* [Task item A]
Using the passage on women's political rights, answer these short questions.
(i) In which early work had Herbert Spencer defended equal political rights for both sexes?
(ii) According to the male Athenian magistrates, what have women been doing for the war?
(iii) In Lysistrata's complaint about silence, what craft does the husband tell his wife to stick to?
* [Task item B]
From the passage on women's political rights, list everything to which men are said to be "severally liable" as a consequence of having to defend the country.
* [Task item C]
State whether each statement agrees with the passage on women's political rights, giving yes or no and quoting the deciding words.
(i) Citizenship involves serious responsibilities in addition to voting and representative functions.
(ii) The women of defeated cities rarely faced the prospect of enslavement.
(iii) Lysistrata says that the women had little idea of what was happening.
======== Document passage
Historically, a common argument against the extension of political rights to women is that women do not share men’s liability to military conscription.10 Herbert Spencer, for example, despite having defended equal political rights for both sexes in his early work Social Statics,11 reversed his position forty years later in his Principles of Ethics:

Citizenship does not include only the giving of votes, joined now and again with the fulfillment of representative functions. It includes also certain serious responsibilities. But if so, there cannot be equality of citizenship unless along with the share of good there goes the share of evil. To call that equality of citizenship under which some have their powers gratis while others pay for their powers by undertaking risks, is absurd. Now men, whatever political powers they may in any case possess, are at the same time severally liable to the loss of liberty, to the privation, and occasionally to the death, consequent on having to defend the country; and if women, along with the same political powers, have not the same liabilities, their position is not one of equality but one of supremacy.

Unless, therefore, women furnish contingents to the army and navy such as men furnish, it is manifest that, ethically considered, the question of the equal “political rights,” so-​called, of women, cannot be entertained until there is reached a state of permanent peace.12

When the male Athenian magistrates in Lysistrata likewise argue that women are not entitled to political rights, since they’ve been “doing not a thing for the war,” the protagonist replies:

We do more than our share – far more.
We produce the sons, for a start,
and off we send them to fight. …
On top of that,
when we are in our prime and ought to be enjoying life,
we sleep alone because of the war.13

(Lysistrata doesn’t mention, but could, that the women of defeated cities frequently faced, in addition. the prospect of enslavement – so one could hardly describe them as enjoying an exemption from the risks involved in warfare.)

Aristophanes also describes the ways in which women’s concerns were silenced, both in the political sphere and within the home. Lysistrata complains:

Before today and long before then
we women went along in meek silence with everything done
by you men.
We weren’t allowed to speak back,
though … we knew pretty well what was going on.
Many a time at home we heard
of some idiotic blunder you’d made
in a major political issue,
and we’d smother our anguish, put on a demure smile, and say,
“Hubby, I wish you’d
tell me how you got on in Parliament today. …”
and Hubby would snap:
“Stick to your job, Wife, and shut your gob. …
Stick to your embroidery, woman,
or you’ll get a thick ear.
================
======== Information
Relaxed structures: VFe2Al

In VFe2Al, every Al atom was replaced by Ga, Cd or In. Each began in the structure of VFe2Al, and the atoms and the lattice relaxed within its symmetry.

VFe2Al (Fm-3m), relaxed in LDA (ABINIT):
{"group": "Fm-3m", "cell": {"a": 5.581}, "sites": [["Al", "4a", 0, 0, 0], ["Fe", "8c", 0.25, 0.25, 0.25], ["V", "4b", 0, 0, 0.5]]}

VFe2Ga (Fm-3m), relaxed in LDA (ABINIT):
{"group": "Fm-3m", "cell": {"a": 5.587}, "sites": [["Fe", "8c", 0.25, 0.25, 0.25], ["Ga", "4a", 0, 0, 0], ["V", "4b", 0, 0, 0.5]]}

VFe2Cd (Fm-3m), spin-polarized, unstable to distortion according to a learned potential, relaxed in LDA (ABINIT):
{"group": "Fm-3m", "cell": {"a": 5.82}, "sites": [["Cd", "4a", 0, 0, 0], ["Fe", "8c", 0.25, 0.25, 0.25], ["V", "4b", 0, 0, 0.5]]}

VFe2In (Fm-3m), relaxed in LDA (ABINIT):
{"group": "Fm-3m", "cell": {"a": 5.826}, "sites": [["Fe", "8c", 0.25, 0.25, 0.25], ["In", "4a", 0, 0, 0], ["V", "4b", 0, 0, 0.5]]}

VFe2In (Fm-3m), held on the lattice of VFe2Al, spin-polarized, relaxed in PBEsol (VASP):
{"group": "Fm-3m", "cell": {"a": 5.64}, "sites": [["Fe", "8c", 0.25, 0.25, 0.25], ["In", "4a", 0, 0, 0], ["V", "4b", 0, 0, 0.5]]}

VFe2In (Fm-3m), held on the lattice of VFe2Al, spin-polarized, relaxed in LDA (GPAW):
{"group": "Fm-3m", "cell": {"a": 5.593}, "sites": [["Fe", "8c", 0.25, 0.25, 0.25], ["In", "4a", 0, 0, 0], ["V", "4b", 0, 0, 0.5]]}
================
* [Solution A]
(i) Social Statics
(ii) Not a thing
(iii) Embroidery

* [Solution B]
- The loss of liberty
- Privation
- Occasionally, death

* [Solution C]
(i) Yes: "It includes also certain serious responsibilities."
(ii) No: "the women of defeated cities frequently faced"
(iii) No: "we knew pretty well what was going on"